It’s mostly quiet in the room. Joel Quenneville already has made his pregame cameo, offering up a quick summation of the night’s strategy and rattling off the names — OK, nicknames —of the starting lineup. The only sounds are tape rolling, equipment shuffling, and maybe some players murmuring — to each other, to themselves, to nobody in particular.

“This is not like Disney, when a guy stands up in the dressing room and talks to us like we are kids,” Duncan Keith said.

Then Seabrook breaks his focus and hollers, “Here we go, Red!” or “Here we go, White!” based on the team’s jersey color that night. He strides out to the end of the tunnel that leads to ice, the last guy out for warmups, the last voice his teammates hear before they step out into the arena each game, each period —“things you probably can’t write,” Bryan Bickell said.

“He’s the last guy who you fist-bump before going on the ice,” Antti Raanta said. “And his is harder, too. You get that hard fist-bump from him, and you know you’re ready to go.”

Jonathan Toews is the Hawks captain. But Seabrook is the Hawks’ beating heart — the vocal leader, the wily veteran, the tension-breaker, the steadying hand. No, this isn’t Disney, but when someone does need to step up during an intermission when the Hawks are trailing in a big game, it’s usually Seabrook. When someone needs to lighten the mood in pressure-packed situations, it’s usually Seabrook. And when Toews famously and stunningly lost his cool in Detroit in the 2013 playoffs, taking three straight penalties, it was Seabrook who stepped into the penalty box, put his arm around Toews, and refocused him.

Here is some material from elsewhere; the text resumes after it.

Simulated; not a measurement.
{"formula": "Cs2RbAlAs2", "space_group": "Ibam", "property": "spin–orbit splittings at the band edges", "method": {"name": "r²SCAN with spin–orbit coupling", "program": "dft", "known_error": "In our tests on 11 semiconductors with no atom heavier than tellurium, r²SCAN's split-off energies were typically 5% under the measured ones (in Carrier and Wei, arXiv:cond-mat/0403409), while its gaps are usually too narrow, and its spin splittings have had only one test against measurement (Sakano et al., arXiv:1205.3005)."}, "notes": ["The bands, and so the gap, were made self-consistent with spin–orbit coupling, with no atom moved.", "The crystal has an inversion, which with time reversal keeps every level twofold, so no band's spins are split."], "caution": "The crystal's structure or ground state is in some doubt; see the notes after the results.", "structure": {"cell": {"a": 7.968, "b": 15.682, "c": 6.771}, "sites": [["Cs", "8j", 0.2325, 0.3231, 0], ["Rb", "4a", 0, 0, 0.25], ["Al", "4b", 0.5, 0, 0.25], ["As", "8j", 0.1706, 0.585, 0]], "relaxed_in": "r²SCAN+rVV10", "starting_structure": "a calculated one from the Alexandria database"}, "values": {"r²SCAN_gap_without_the_coupling_eV": 0.97, "r²SCAN_gap_with_the_coupling_eV": 0.97, "valence_top_at": "Γ", "conduction_bottom_at": "Γ", "valence_spin_splitting_meV": 0, "valence_spin_splitting_coefficient_α_eV_Å": 0, "conduction_spin_splitting_meV": 0, "conduction_spin_splitting_coefficient_α_eV_Å": 0}, "ground_state": {"method": "r²SCAN+rVV10", "program": "dft", "energy_above_hull_meV_per_atom": 1, "magnetic_order": "none"}, "notes_on_the_results": {"notes": ["Without the coupling, neither edge is a threefold level that lies clear of the other bands, so no split-off energy is given.", "The remaining notes are on the crystal's structure and ground state.", "At its size, the gap in r²SCAN+rVV10 is typically 20 to 40% too narrow, by our tests, and can be under half the real one."]}, "run_times": {"this_property": ["r²SCAN single point, 2 runs (12 atoms): 11 s (24 k-points) and 19 s (96 k-points) on 4 vCPUs (Intel Xeon).", "r²SCAN single point with band energies (12 atoms, 48 k-points, bands at 54 k-points): 8 s on 16 vCPUs (Intel Xeon).", "r²SCAN single point with band energies (12 atoms, 48 k-points, bands at 9 k-points): 9 s on 4 vCPUs (AMD EPYC).", "r²SCAN+SOC single point with band energies (12 atoms, 32 k-points, with a search for the band edges over many further k-points): 23 s on 16 vCPUs (Intel Xeon).", "Together these used 11 vCPU-minutes."]}}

"motion": "stretches S–O"}, {"frequency_cm-1": 1118, "symmetry": "Au (∥ b)", "relative_intensity": 3, "raman_active": false, "kinetic_energy": "O 93%", "motion": "stretches S–O"}, {"frequency_cm-1": 1202, "symmetry": "Bu (⊥ b)", "relative_intensity": 15, "raman_active": false, "kinetic_energy": "O 74%, S 26%", "motion": "stretches S–O"}, {"frequency_cm-1": 1206, "symmetry": "Au (∥ b)", "relative_intensity": 10, "raman_active": false, "kinetic_energy": "O 73%, S 27%", "motion": "stretches S–O"}, {"frequency_cm-1": 1209, "symmetry": "Bg", "relative_intensity": null, "raman_active": true, "kinetic_energy": "O 72%, S 28%", "motion": "stretches S–O"}, {"frequency_cm-1": 1209, "symmetry": "Ag", "relative_intensity": null, "raman_active": true, "kinetic_energy": "O 73%, S 27%", "motion": "stretches S–O"}, {"frequency_cm-1": 1291, "symmetry": "Ag", "relative_intensity": null, "raman_active": true, "kinetic_energy": "O 56%, S 44%", "motion": "stretches S–O"}, {"frequency_cm-1": 1293, "symmetry": "Au (∥ b)", "relative_intensity": 56, "raman_active": false, "kinetic_energy": "O 56%, S 44%", "motion": "stretches S–O"}, {"frequency_cm-1": 1297, "symmetry": "Bg", "relative_intensity": null, "raman_active": true, "kinetic_energy": "O 56%, S 44%", "motion": "stretches S–O"}, {"frequency_cm-1": 1302, "symmetry": "Bu (⊥ b)", "relative_intensity": 9, "raman_active": false, "kinetic_energy": "O 56%, S 44%", "motion": "stretches S–O"}, {"frequency_cm-1": 1313, "symmetry": "Ag", "relative_intensity": null, "raman_active": true, "kinetic_energy": "O 55%, S 45%", "motion": "stretches S–O"}, {"frequency_cm-1": 1315, "symmetry": "Au (∥ b)", "relative_intensity": 42, "raman_active": false, "kinetic_energy": "O 55%, S 45%", "motion": "stretches S–O"}, {"frequency_cm-1": 1322, "symmetry": "Au (∥ b)", "relative_intensity": 2, "raman_active": false, "kinetic_energy": "O 55%, S 45%", "motion": "stretches S–O"}, {"frequency_cm-1": 1323, "symmetry": "Bu (⊥ b)", "relative_intensity": 27, "raman_active": false, "kinetic_energy": "O 56%, S 44%", "motion": "stretches S–O"}, {"frequency_cm-1": 1324, "symmetry": "Bg", "relative_intensity": null, "raman_active": true, "kinetic_energy": "O 56%, S 44%", "motion": "stretches S–O"}, {"frequency_cm-1": 1329, "symmetry": "Ag", "relative_intensity": null, "raman_active": true, "kinetic_energy": "O 56%, S 44%", "motion": "stretches S–O"}, {"frequency_cm-1": 1335, "symmetry": "Bg", "relative_intensity": null, "raman_active": true, "kinetic_energy": "O 56%, S 44%", "motion": "stretches S–O"}, {"frequency_cm-1": 1337, "symmetry": "Bu (⊥ b)", "relative_intensity": 100, "raman_active": false, "kinetic_energy": "O 55%, S 45%", "motion": "stretches S–O"}, {"frequency_cm-1": 1345, "symmetry": "Ag", "relative_intensity": null, "raman_active": true, "kinetic_energy": "O 56%, S 44%", "motion": "stretches S–O"}, {"frequency_cm-1": 1369, "symmetry": "Au (∥ b)", "relative_intensity": 18, "raman_active": false, "kinetic_energy": "O 55%, S 45%", "motion": "stretches S–O"}, {"frequency_cm-1": 1372, "symmetry": "Bu (⊥ b)", "relative_intensity": 46, "raman_active": false, "kinetic_energy": "O 55%, S 45%", "motion": "stretches S–O"}, {"frequency_cm-1": 1383, "symmetry": "Bg", "relative_intensity": null, "raman_active": true, "kinetic_energy": "O 53%, S 47%", "motion": "stretches S–O"}, {"frequency_cm-1": 1383, "symmetry": "Ag", "relative_intensity": null, "raman_active": true, "kinetic_energy": "O 53%, S 47%", "motion": "stretches S–O"}, {"frequency_cm-1": 1394, "symmetry": "Bg", "relative_intensity": null, "raman_active": true, "kinetic_energy": "O 55%, S 45%", "motion": "stretches S–O"}, {"frequency_cm-1": 1400, "symmetry": "Bu (⊥ b)", "relative_intensity": 33, "raman_active": false, "kinetic_energy": "O 54%, S 46%", "motion": "stretches S–O"}, {"frequency_cm-1": 1403, "symmetry": "Au (∥ b)", "relative_intensity": 6, "raman_active": false, "kinetic_energy": "O 55%, S 45%", "motion": "stretches S–O"}]}, "structure": {"cell": {"a": 8.425, "b": 9.075, "c": 12.935, "beta": 128.83}, "sites": [["Ca", "4e", 0.2259, 0.2253, 0.0228], ["S", "4e", 0.0556, 0.0763, 0.2128], ["S", "4e", 0.2961, 0.612, 0.1388], ["S", "4e", 0.3533, 0.6645, 0.502], ["O", "4e", 0.0078, 0.5759, 0.6728], ["O", "4e", 0.0918, 0.6552, 0.0795], ["O", "4e", 0.1182, 0.1609, 0.1497], ["O", "4e", 0.1646, 0.1045, 0.3511], ["O", "4e", 0.1784, 0.6497, 0.3488], ["O", "4e", 0.3196, 0.5644, 0.5716], ["O", "4e", 0.328, 0.0423, 0.6338], ["O", "4e", 0.3299, 0.6721, 0.0273], ["O", "4e", 0.4526, 0.6863, 0.26], ["O", "4e", 0.4608, 0.1578, 0.9793]], "relaxed_in": "r²SCAN", "starting_structure": "a calculated one from the Materials Project"}, "ground_state": {"method": "r²SCAN", "program": "dft", "energy_above_hull_meV_per_atom": 0, "magnetic_order": "none"}, "notes_on_the_results": {"notes": ["The Born charges, as means over directions and each element's atoms, are 2.80 for Ca, 3.45 for S and −1.32 for O. A line's dipole needn't follow from the mean Born charges, since their principal values run from 2.64 to 4.04 for S and from −3.24 to −0.67 for O."]}, "run_times": {"this_property": ["r²SCAN DFPT Γ-point phonons, permittivity and Born charges with their ground state (56 atoms, 12 k-points, further k-points of its own for the field's response): 3.6 min on 16 vCPUs (AMD EPYC)."]}}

Seabrook often comes across as prickly and ornery to outsiders. But inside the locker room, he’s beloved, an integral part of the Hawks’ vaunted leadership group, even without a letter on his sweater. His underrated play on the ice isn’t the only reason there’s no chance of him being a salary-cap casualties this summer, despite the $5.8 million he’s due in the final year of his contract next season. The Hawks need Seabrook — on and off the ice.

“He’s a great guy to be around,” said Raanta, whose locker stall was next to Seabrook’s for most of the past two seasons. “Whether you’re a rookie or you’ve been here 10 years, he cares about all the guys. Guys love that guy. Because some days, it’s hard to get yourself ready. There’s 82 games in a regular season, and there are some days when your head’s just not there. He gets you there.”

Seabrook is enjoying another stellar postseason, with six goals and four assists heading into Saturday’s second game of the Stanley Cup Final against the Tampa Bay Lightning. He had three goals in the last four games of the Western Conference final. His triple-overtime winner in Game 4 against Nashville was his third career postseason overtime winner, further cementing him as the Hawks’ Mr. Big Shot. Often overshadowed by longtime running buddy Duncan Keith (and now by shutdown defenseman Niklas Hjalmarsson), the 10-year veteran Seabrook quietly goes about his business.

OK, maybe not quietly.

“He likes to talk, which is good,” Johnny Oduya said. “We tend to maybe not talk too much, but you need a good mix, and he’s one of the guys to speak up and talk a lot. It’s nice to have.”

Seabrook’s always been a natural leader. He was captain of the WHL’s Lethbridge Hurricanes as a 17-year-old, and has learned his own lessons in leadership from longtime teammates Keith, Patrick Sharp and Toews, among others. But it’s not forced. If anything, Seabrook’s nervous energy before a game, which manifests in manifold superstitions from stick-taping to catch-phrases to his final fist-bump, compels him to be vocal. It’s as much for himself as it is for his teammates.

“I like having fun and being around the guys,” he shrugged. “It’s a fun group to be around. Whenever you’re able to help out in any way you can, you do that.”

The veterans lean on him. The young players learn from him.

“He’s a guy that’s been around a long time, and he’s won the Cup before,” David Rundblad said. “And me, especially as a D-man, I look up to him and try to learn from him. If he says something, I obviously try to do what he says.”

The captain’s “C” belongs to Toews, and will for as long as he’s with the team. And it doesn’t bother Seabrook that he doesn’t even have an “A” on his sweater — alternate captains Keith and Sharp also joined the Hawks in the 2005-06 season. Seabrook knows his role, and his teammates know his value. He’s the one who’s there to send you out on the ice, to buck you up on the bench, to bear-hug you after a win, and yeah, to deliver that big hit, block that big shot, score that big goal.

The letter doesn’t matter. The actions — and the words — do.

“Whenever he’s present in the locker room, you know,” Raanta said. “You can feel it. Of course, [Toews] is one of the leaders. But I think Seabs is an even bigger leader in our locker room. He’s the guy.”